Once the public review is ready, the secret values used in the review
need to be manually entered by an ``infra-root`` member into the
secret storage on ``bridge.openstack.org``.  You can communicate these
via GPG encrypted mail to a ``infra-root`` member (ping ``infra-root``
in ``#opendev`` and someone will appear).  If not told
explicitly, most sign the OpenStack signing key, so you can find their
preferred key via that; if the passwords can be changed plain-text is
also fine.  With those in place, the public review will be committed
and the cloud will become active.

Once active, ``bridge.openstack.org`` will begin regularly running
`ansible-role-cloud-launcher
<http://opendev.org/opendev/ansible-role-cloud-launcher/>`__
against the new cloud to configure keys, upload base images, setup
security groups and such.

Activate in nodepool
--------------------

After the cloud is configured, it can be added as a resource for
nodepool to use for testing nodes.

Firstly, an ``infra-root`` member will need to make the region-local
mirror server, configure any required storage for it and setup DNS
(see :ref:`adding_new_server`).  With this active, the cloud is ready
to start running testing nodes.

At this point, the cloud needs to be added to nodepool configuration
in `project-config
<https://opendev.org/openstack/project-config/src/branch/master/nodepool>`__.
Again existing entries provide useful templates for the initial review
proposal, which can be done by anyone.  Some clouds provision
particular flavors for CI nodes; these need to be present at this
point and will be conveyed via the nodepool configuration.  Again CI
checks and reviewers will help with any fine details.

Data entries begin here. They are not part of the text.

Relaxed structures: CsNaPbF6

The amount of In in CsNaPbF6 was varied, by putting it in place of one Pb atom in cells of 54 and 36 atoms. In each cell the atoms and the lattice relaxed.

In substituting for Pb in CsNaPbF6 (P312), 16.7% In, spin-polarized, relaxed in r2SCAN:
{"group": "R32", "cell": {"a": 10.267, "c": 37.663}, "sites": [["Cs", "18f", 0.0012, 0.3303, 0.4173], ["F", "18f", 0.0769, 0.8847, 0.4697], ["F", "18f", 0.0773, 0.8858, 0.6353], ["F", "18f", 0.0778, 0.8861, 0.1352], ["F", "18f", 0.0799, 0.8877, 0.3023], ["F", "18f", 0.08, 0.888, 0.8023], ["F", "18f", 0.0808, 0.8882, 0.969], ["In", "3b", 0, 0, 0.5], ["Na", "9d", 0, 0.6667, 0], ["Na", "9e", 0, 0.666, 0.5], ["Pb", "3a", 0, 0, 0], ["Pb", "6c", 0, 0, 0.1664], ["Pb", "6c", 0, 0, 0.3334]]}

In substituting for Pb in CsNaPbF6 (P312), 16.7% In, spin-polarized, relaxed in PBEsol:
{"group": "R32", "cell": {"a": 10.356, "c": 37.006}, "sites": [["Cs", "18f", 0.0015, 0.3291, 0.4175], ["F", "18f", 0.077, 0.8851, 0.4693], ["F", "18f", 0.0776, 0.8868, 0.6347], ["F", "18f", 0.0792, 0.888, 0.1348], ["F", "18f", 0.081, 0.8895, 0.8016], ["F", "18f", 0.0813, 0.8893, 0.3018], ["F", "18f", 0.0821, 0.8898, 0.9684], ["In", "3b", 0, 0, 0.5], ["Na", "9d", 0, 0.6665, 0], ["Na", "9e", 0, 0.6657, 0.5], ["Pb", "3a", 0, 0, 0], ["Pb", "6c", 0, 0, 0.1666], ["Pb", "6c", 0, 0, 0.3334]]}

In substituting for Pb in CsNaPbF6 (P312), 16.7% In, spin-polarized, relaxed in HSE06:
{"group": "R32", "cell": {"a": 10.368, "c": 37.862}, "sites": [["Cs", "18f", 0.0008, 0.3318, 0.417], ["F", "18f", 0.0776, 0.8885, 0.6357], ["F", "18f", 0.0784, 0.8888, 0.4699], ["F", "18f", 0.0785, 0.8892, 0.8026], ["F", "18f", 0.0787, 0.8893, 0.1358], ["F", "18f", 0.0795, 0.8899, 0.3027], ["F", "18f", 0.0798, 0.8901, 0.9693], ["In", "3b", 0, 0, 0.5], ["Na", "9d", 0, 0.6668, 0], ["Na", "9e", 0, 0.6674, 0.5], ["Pb", "3a", 0, 0, 0], ["Pb", "6c", 0, 0, 0.1666], ["Pb", "6c", 0, 0, 0.3334]]}

In substituting for Pb in CsNaPbF6 (P312), 25% In, spin-polarized, relaxed in r2SCAN:
36
Lattice="5.9309 -0.0014 6.249 -2.9666 5.1356 6.249 -5.9307 -10.2722 0.0022" pbc="T T T"
F -4.674 -8.374 1.992
F -1.71 -3.251 1.953
In -2.96 -8.564 3.126
Na -5.931 -6.849 3.126
Pb -0.002 -3.424 3.125
Na -2.965 -1.713 3.125
F -1.247 -8.368 4.259
F -3.982 -7.175 4.261
F -6.634 -4.986 4.291
F -0.717 -4.99 4.29
F 1.706 -3.264 4.303
F -4.232 -3.249 4.29
F -1.005 -2.03 4.297
F -3.666 0.14 4.306
F 2.286 0.138 4.272
F -1.26 1.894 4.312
Cs -3.014 -5.163 6.247
Cs 0.04 0.007 6.229
Cs -0.001 -10.219 6.255
Cs -5.919 -0.04 6.27
F -1.964 -7.172 8.211
F -5.24 -5.01 8.243
F 0.695 -4.994 8.188
F -1.706 -3.253 8.176
F -4.909 -2.05 8.227
F 1.01 -2.033 8.193
F -2.253 0.153 8.197
F 3.662 0.151 8.21
F 1.257 1.892 8.217
F -1.969 3.114 8.21
Pb -0.004 -3.427 9.357
Na -2.966 -1.712 9.358
Pb 2.964 1.714 9.392
Na -0.002 3.421 9.391
F -1.012 -2.038 10.531
F 1.962 3.101 10.573

In substituting for Pb in CsNaPbF6 (P312), 25% In, spin-polarized, relaxed in PBEsol:
36
Lattice="5.9845 -0.0009 6.1372 -2.993 5.1823 6.1372 -5.9818 -10.3607 -0.0012" pbc="T T T"
F -4.712 -8.445 1.937
F -1.72 -3.295 1.898
In -2.984 -8.637 3.068
Na -5.987 -6.904 3.068
Pb 0 -3.453 3.068
Na -2.99 -1.727 3.068
F -1.259 -8.442 4.199
F -4.015 -7.237 4.198
F -6.702 -5.015 4.231
F -0.731 -5.023 4.232
F -4.275 -3.286 4.229
F 1.72 -3.309 4.244
F -0.997 -2.043 4.238
F 2.303 0.141 4.212
F -3.706 0.151 4.254
F -1.272 1.899 4.256
Cs 0.002 -10.289 6.142
Cs -3.054 -5.215 6.131
Cs 0.052 0.016 6.113
Cs -5.971 -0.05 6.161
F -1.996 -7.23 8.041
F 0.713 -5.028 8.017
F -1.715 -3.296 8.001
F 1.01 -2.047 8.02
F -2.258 0.167 8.03
F 3.702 0.165 8.044
F -1.999 3.147 8.042
F -5.284 -5.047 8.074
F -4.954 -2.063 8.062
F 1.272 1.898 8.058
Pb -0.002 -3.454 9.182
Na -2.988 -1.724 9.185
Pb 2.992 1.73 9.229
Na 0 3.451 9.226
F -1.006 -2.049 10.353
F 1.998 3.135 10.409

In substituting for Pb in CsNaPbF6 (P312), 25% In, spin-polarized, relaxed in HSE06:
36
Lattice="6.0643 0.0285 6.3001 -3.0074 5.2661 6.3001 -6.0179 -10.4233 -0.0909" pbc="T T T"
Cs -2.973 -5.277 0.046
F -1.678 -3.266 1.94
F -4.662 -8.301 2.242
In -2.665 -8.857 3.071
Na -6.228 -6.8 3.071
Pb 0.018 -3.457 3.116
Na -2.991 -1.72 3.116
F -4.145 -7.405 3.899
F -0.736 -5.022 4.237
F -4.314 -3.294 4.234
F -1.143 -8.44 4.348
F -6.777 -4.928 4.261
F 1.706 -3.323 4.299
F -0.996 -2.084 4.292
F -3.735 0.172 4.304
F 2.498 0.16 4.346
F -1.367 1.975 4.304
Cs -2.976 -5.082 6.24
Cs 0.098 0.043 6.186
Cs 5.992 -0.023 6.292
F -5.273 -5.117 8.093
F -2.059 -7.232 8.18
F 0.685 -4.945 8.228
F -1.671 -3.207 8.226
F -4.882 -2.148 8.186
F 1.063 -1.993 8.228
F -2.262 0.28 8.233
F 3.775 0.242 8.298
F 1.296 1.901 8.285
F -2.011 3.244 8.295
Pb 0.032 -3.357 9.386
Na -2.983 -1.641 9.395
Pb 2.995 1.776 9.446
Na 0.002 3.528 9.437
F -0.926 -1.948 10.547
F 2.014 3.175 10.606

Once this is committed, nodepool will upload images into the new
region and start running nodes automatically.  Don't forget to add the
region to the `grafana
<https://opendev.org/openstack/project-config/src/branch/master/grafana>`__.
configuration to ensure we have a dashboard for the region's health.

Ongoing operation
-----------------

If at any point the cloud needs to be disabled for maintenance a
review can be proposed to set the ``max-servers`` to zero in the
nodepool configuration.  We usually propose a revert of this at the
same time with a negative workflow to remember to turn it back on when
appropriate.  In an emergency, an ``infra-root`` member can bypass the
normal review process and apply such a change by hand.